The difference between a myth, fable, or fairy tale, and a parable is that a myth attempts to describe or explain the world as it is, why things are the way they are, but a parable describes how the world can be. A myth tells why things are the way they are or perhaps give a cautionary instruction on how to best live safely in this world. A parable, on the other hand, is a story that reveals what is possible. Think of any of Jesus’ parables. They do not describe the way the world is so much as they show us what the kingdom of heaven is like. In other words, they give us a glimpse of what God would have the world to be.

Take the parable of the prodigal son as an example. If the story were designed to give caution or advice on how to behave properly, the ending would certainly have been different, wouldn’t it? If the goal was to instruct young men to not be disrespectful of their parents, wasteful of their inheritance, and to be leery of big cities and being away from family, much like Red’s story teaches one to be wary of the woods, deceptive people and the dangers of not obeying your mother, then the good son would have been the one to receive the great banquet at the end! The errant son would have had to live in the stables or be the good son’s servant because after all, the prodigal son is the villain of the story. He is the lone wolf who takes advantage of his father, wastes his inheritance, and abandons all who love him. If it were a Grimms Fairytale, he might have to dance in red hot iron shoes or end his life as a blind beggar.

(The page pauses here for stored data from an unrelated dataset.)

First-principles data

Within rev-vdW-DF2, the SiH$_3$OC(CH$_3$)(CHC(CH$_3$)(O)) surface species on (011)-oriented, Si-terminated PtSi (axes chosen so that b < a < c) (remark: this method missed its lab check on binding energies; a lower, chelated state may have been missed) is found to have a harmonic Gibbs free energy of adsorption at 10 Pa and 200 °C of -1.04 eV, a harmonic Gibbs free energy of adsorption at 10 Pa and 300 °C of -0.74 eV and a harmonic Gibbs free energy of adsorption at 10 Pa and 400 °C of -0.44 eV.
the CoCl$_2$ adsorbate on the Al/Co-terminated CoAl(110) facet was studied in r²SCAN+rVV10//rev-vdW-DF2 (remark: the same calculation in rev-vdW-DF2 missed its lab check on binding energies; the energy of spin polarization is rev-vdW-DF2's; the slab's lower magnetic state isn't used), where its harmonic Gibbs free energy of adsorption at 10 Pa and 200 °C equals -1.09 eV, its harmonic Gibbs free energy of adsorption at 10 Pa and 300 °C equals -0.82 eV and its harmonic Gibbs free energy of adsorption at 10 Pa and 400 °C equals -0.55 eV.
Mo(111) with adsorbed AlBr was studied in RPBE//rev-vdW-DF2 (remark: the same calculation in rev-vdW-DF2 missed its lab check on binding energies; some starts fell apart, so it may be short-lived), where its harmonic Gibbs free energy of adsorption at 10 Pa and 200 °C equals -1.92 eV, its harmonic Gibbs free energy of adsorption at 10 Pa and 300 °C equals -1.68 eV and its harmonic Gibbs free energy of adsorption at 10 Pa and 400 °C equals -1.44 eV.
Within optB88-vdW//rev-vdW-DF2, the AlBr$_3$ adsorbate on the Al/Sc-terminated Al$_3$Sc(111) facet (remark: the same calculation in rev-vdW-DF2 missed its lab check on binding energies) is found to have a harmonic Gibbs free energy of adsorption at 10 Pa and 200 °C of -0.82 eV, a harmonic Gibbs free energy of adsorption at 10 Pa and 300 °C of -0.57 eV and a harmonic Gibbs free energy of adsorption at 10 Pa and 400 °C of -0.33 eV.
Within RPBE//rev-vdW-DF2, W(110) with adsorbed CH$_3$C(CH$_3$)NH (remark: the same calculation in rev-vdW-DF2 missed its lab check on binding energies) is found to have a harmonic Gibbs free energy of adsorption at 10 Pa and 200 °C of 0.37 eV, a harmonic Gibbs free energy of adsorption at 10 Pa and 300 °C of 0.66 eV and a harmonic Gibbs free energy of adsorption at 10 Pa and 400 °C of 0.95 eV.
Within optB88-vdW//rev-vdW-DF2, CpH on Ir(211) (remark: the same calculation in rev-vdW-DF2 missed its lab check on binding energies) is found to have a harmonic Gibbs free energy of adsorption at 10 Pa and 200 °C of -1.79 eV, a harmonic Gibbs free energy of adsorption at 10 Pa and 300 °C of -1.51 eV and a harmonic Gibbs free energy of adsorption at 10 Pa and 400 °C of -1.23 eV.
Within r²SCAN+rVV10//rev-vdW-DF2, Cu(iPr-amd) adsorbed on Cu(111) (iPr-amd: N,N'-diisopropylacetamidinate) (remark: the same calculation in rev-vdW-DF2 missed its lab check on binding energies) is found to have a harmonic Gibbs free energy of adsorption at 10 Pa and 200 °C of -2.02 eV, a harmonic Gibbs free energy of adsorption at 10 Pa and 300 °C of -1.71 eV and a harmonic Gibbs free energy of adsorption at 10 Pa and 400 °C of -1.40 eV.
Within r²SCAN+rVV10//rev-vdW-DF2, Ru(10$\bar{1}$5) with adsorbed CH$_3$CH$_2$CHCH$_2$ (remark: the same calculation in rev-vdW-DF2 missed its lab check on binding energies) is found to have a harmonic Gibbs free energy of adsorption at 10 Pa and 200 °C of -1.04 eV, a harmonic Gibbs free energy of adsorption at 10 Pa and 300 °C of -0.76 eV and a harmonic Gibbs free energy of adsorption at 10 Pa and 400 °C of -0.49 eV.
CH$_4$/MoSi$_2$(10$\bar{1}$1) (hexagonal phase, Si termination) was studied in optB88-vdW//rev-vdW-DF2 (remark: the same calculation in rev-vdW-DF2 missed its lab check on binding energies), where its harmonic Gibbs free energy of adsorption at 10 Pa and 200 °C equals 0.61 eV, its harmonic Gibbs free energy of adsorption at 10 Pa and 300 °C equals 0.76 eV and its harmonic Gibbs free energy of adsorption at 10 Pa and 400 °C equals 0.91 eV.
Within optB88-vdW//rev-vdW-DF2, the C$_2$H$_2$ adsorbate on the Al/Rh-terminated RhAl(110) facet (remark: the same calculation in rev-vdW-DF2 missed its lab check on binding energies) is found to have a harmonic Gibbs free energy of adsorption at 10 Pa and 200 °C of -0.99 eV, a harmonic Gibbs free energy of adsorption at 10 Pa and 300 °C of -0.73 eV and a harmonic Gibbs free energy of adsorption at 10 Pa and 400 °C of -0.47 eV.
Pt(acac)2 adsorbed on the Pt(111) surface (acac: acetylacetonate) was studied in optB88-vdW//rev-vdW-DF2 (remark: the same calculation in rev-vdW-DF2 missed its lab check on binding energies), where its harmonic Gibbs free energy of adsorption at 10 Pa and 200 °C equals -1.00 eV, its harmonic Gibbs free energy of adsorption at 10 Pa and 300 °C equals -0.66 eV and its harmonic Gibbs free energy of adsorption at 10 Pa and 400 °C equals -0.33 eV.
SiH3OC(CH3)(CHC(CH3)(O)) adsorbed on Rh(211) was studied in r²SCAN+rVV10//rev-vdW-DF2 (remark: the same calculation in rev-vdW-DF2 missed its lab check on binding energies; a lower, chelated state may have been missed; the slab's lower magnetic state isn't used), where its harmonic Gibbs free energy of adsorption at 10 Pa and 200 °C equals -1.40 eV, its harmonic Gibbs free energy of adsorption at 10 Pa and 300 °C equals -1.11 eV and its harmonic Gibbs free energy of adsorption at 10 Pa and 400 °C equals -0.81 eV.
NO adsorbed on Co/Si-terminated CoSi(100) was studied in RPBE//rev-vdW-DF2 (remark: the same calculation in rev-vdW-DF2 missed its lab check on binding energies), where its harmonic Gibbs free energy of adsorption at 10 Pa and 200 °C equals -0.89 eV, its harmonic Gibbs free energy of adsorption at 10 Pa and 300 °C equals -0.66 eV and its harmonic Gibbs free energy of adsorption at 10 Pa and 400 °C equals -0.43 eV.
Within r²SCAN+rVV10//rev-vdW-DF2, TiI4/C49-TiSi2(021) (Si-terminated, a < c < b) (remark: the same calculation in rev-vdW-DF2 missed its lab check on binding energies; the surface itself rearranges) is found to have a harmonic Gibbs free energy of adsorption at 10 Pa and 200 °C of -0.63 eV, a harmonic Gibbs free energy of adsorption at 10 Pa and 300 °C of -0.35 eV and a harmonic Gibbs free energy of adsorption at 10 Pa and 400 °C of -0.07 eV.
HN(CH$_3$)$_2$ adsorbed on δ-Ni$_2$Si(100) (b < a < c setting) with Ni termination was studied in optB88-vdW//rev-vdW-DF2 (remark: the same calculation in rev-vdW-DF2 missed its lab check on binding energies), where its harmonic Gibbs free energy of adsorption at 10 Pa and 200 °C equals -0.27 eV, its harmonic Gibbs free energy of adsorption at 10 Pa and 300 °C equals -0.02 eV and its harmonic Gibbs free energy of adsorption at 10 Pa and 400 °C equals 0.23 eV.
Within optB88-vdW//rev-vdW-DF2, adsorbed SiF$_2$I$_2$ on Si-terminated NbSi$_2$(10$\bar{1}$2) (remark: the same calculation in rev-vdW-DF2 missed its lab check on binding energies) is found to have a harmonic Gibbs free energy of adsorption at 10 Pa and 200 °C of 0.71 eV, a harmonic Gibbs free energy of adsorption at 10 Pa and 300 °C of 0.96 eV and a harmonic Gibbs free energy of adsorption at 10 Pa and 400 °C of 1.22 eV.
SiH$_4$ on CsCl-type RuSi(110) terminated by both Ru and Si was studied in RPBE//rev-vdW-DF2 (remark: the same calculation in rev-vdW-DF2 missed its lab check on binding energies; some starts fell apart, so it may be short-lived), where its harmonic Gibbs free energy of adsorption at 10 Pa and 200 °C equals 0.20 eV, its harmonic Gibbs free energy of adsorption at 10 Pa and 300 °C equals 0.43 eV and its harmonic Gibbs free energy of adsorption at 10 Pa and 400 °C equals 0.67 eV.
Within optB88-vdW//rev-vdW-DF2, Al(CH$_3$)BrCl on Al-terminated γ-TiAl(110) (remark: the same calculation in rev-vdW-DF2 missed its lab check on binding energies) is found to have a harmonic Gibbs free energy of adsorption at 10 Pa and 200 °C of -0.42 eV, a harmonic Gibbs free energy of adsorption at 10 Pa and 300 °C of -0.15 eV and a harmonic Gibbs free energy of adsorption at 10 Pa and 400 °C of 0.12 eV.
CH$_3$CHNCH$_3$ on the Al-terminated (001) surface of θ-phase CuAl$_2$ was studied in RPBE//rev-vdW-DF2 (remark: the same calculation in rev-vdW-DF2 missed its lab check on binding energies), where its harmonic Gibbs free energy of adsorption at 10 Pa and 200 °C equals 0.26 eV, its harmonic Gibbs free energy of adsorption at 10 Pa and 300 °C equals 0.55 eV and its harmonic Gibbs free energy of adsorption at 10 Pa and 400 °C equals 0.83 eV.
adsorbed HBr on Al-terminated Al$_3$Ti(110) was studied in rev-vdW-DF2 (remark: this method missed its lab check on binding energies), where its harmonic Gibbs free energy of adsorption at 10 Pa and 200 °C equals 0.71 eV, its harmonic Gibbs free energy of adsorption at 10 Pa and 300 °C equals 0.91 eV and its harmonic Gibbs free energy of adsorption at 10 Pa and 400 °C equals 1.11 eV.
Within optB88-vdW//rev-vdW-DF2, C2H4 adsorbed on Si-terminated TiSi(210) (axes b < c < a) (remark: the same calculation in rev-vdW-DF2 missed its lab check on binding energies) is found to have a harmonic Gibbs free energy of adsorption at 10 Pa and 200 °C of 0.47 eV, a harmonic Gibbs free energy of adsorption at 10 Pa and 300 °C of 0.72 eV and a harmonic Gibbs free energy of adsorption at 10 Pa and 400 °C of 0.97 eV.
Within RPBE//rev-vdW-DF2, the HCHO adsorbate on the N/Ti-terminated TiN(100) facet (remark: the same calculation in rev-vdW-DF2 missed its lab check on binding energies) is found to have a harmonic Gibbs free energy of adsorption at 10 Pa and 200 °C of 0.59 eV, a harmonic Gibbs free energy of adsorption at 10 Pa and 300 °C of 0.84 eV and a harmonic Gibbs free energy of adsorption at 10 Pa and 400 °C of 1.10 eV.
Within optB88-vdW//rev-vdW-DF2, CH3CH(CH3)NCCH2 adsorbed on Si-terminated NiSi2(111) (remark: the same calculation in rev-vdW-DF2 missed its lab check on binding energies) is found to have a harmonic Gibbs free energy of adsorption at 10 Pa and 200 °C of -0.73 eV, a harmonic Gibbs free energy of adsorption at 10 Pa and 300 °C of -0.42 eV and a harmonic Gibbs free energy of adsorption at 10 Pa and 400 °C of -0.11 eV.
the SiO adsorbate on the Al/Ni-terminated NiAl(110) facet was studied in RPBE//rev-vdW-DF2 (remark: the same calculation in rev-vdW-DF2 missed its lab check on binding energies), where its harmonic Gibbs free energy of adsorption at 10 Pa and 200 °C equals -0.44 eV, its harmonic Gibbs free energy of adsorption at 10 Pa and 300 °C equals -0.20 eV and its harmonic Gibbs free energy of adsorption at 10 Pa and 400 °C equals 0.04 eV.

But that isn’t how it ends. In fact, none of that sort of thing happens at all. The prodigal gets the banquet and the other son, that is to say the GOOD son, is indignant because of what he perceives as a slight to him. This is not a fairy tale.

The truth is that in the end, as much as we want to believe ourselves to be good sons, little girls in red hoods picking flowers, and innocent senior citizens whose vulnerability is preyed upon by THEM, just as often, and perhaps more often than we ever want to admit, we are Big Bad Wolves. We are simul iustus et peccator–simultaneously saint and sinner–all at once child and wolf. And I believe God cares about the wolves, too. In a sense, that’s what many of Jesus’ parables tell us. God cares about those whom we don’t, whether it’s the small and forgotten, the unwanted women washing his feet, or the bullies and centurions and giants and ogres and wolves among us. Actually, God cares about all of us, when we are any and all of these things. So, perhaps God isn’t like the woodsman who slayed the wolf as much as he is the parent welcoming home the beloved and lost lone wolf child, not to a fairy tale world but to a world made new.

“Last of all, as to one untimely born, he appeared also to me. For I am the least of the apostles, unfit to be called an apostle, because I persecuted the church of God. But by the grace of God I am what I am, and his grace toward me has not been in vain. On the contrary, I worked harder than any of them—though it was not I, but the grace of God that is with me.”—St Paul, formerly Saul the Wolf, in his first letter to the church at Corinth.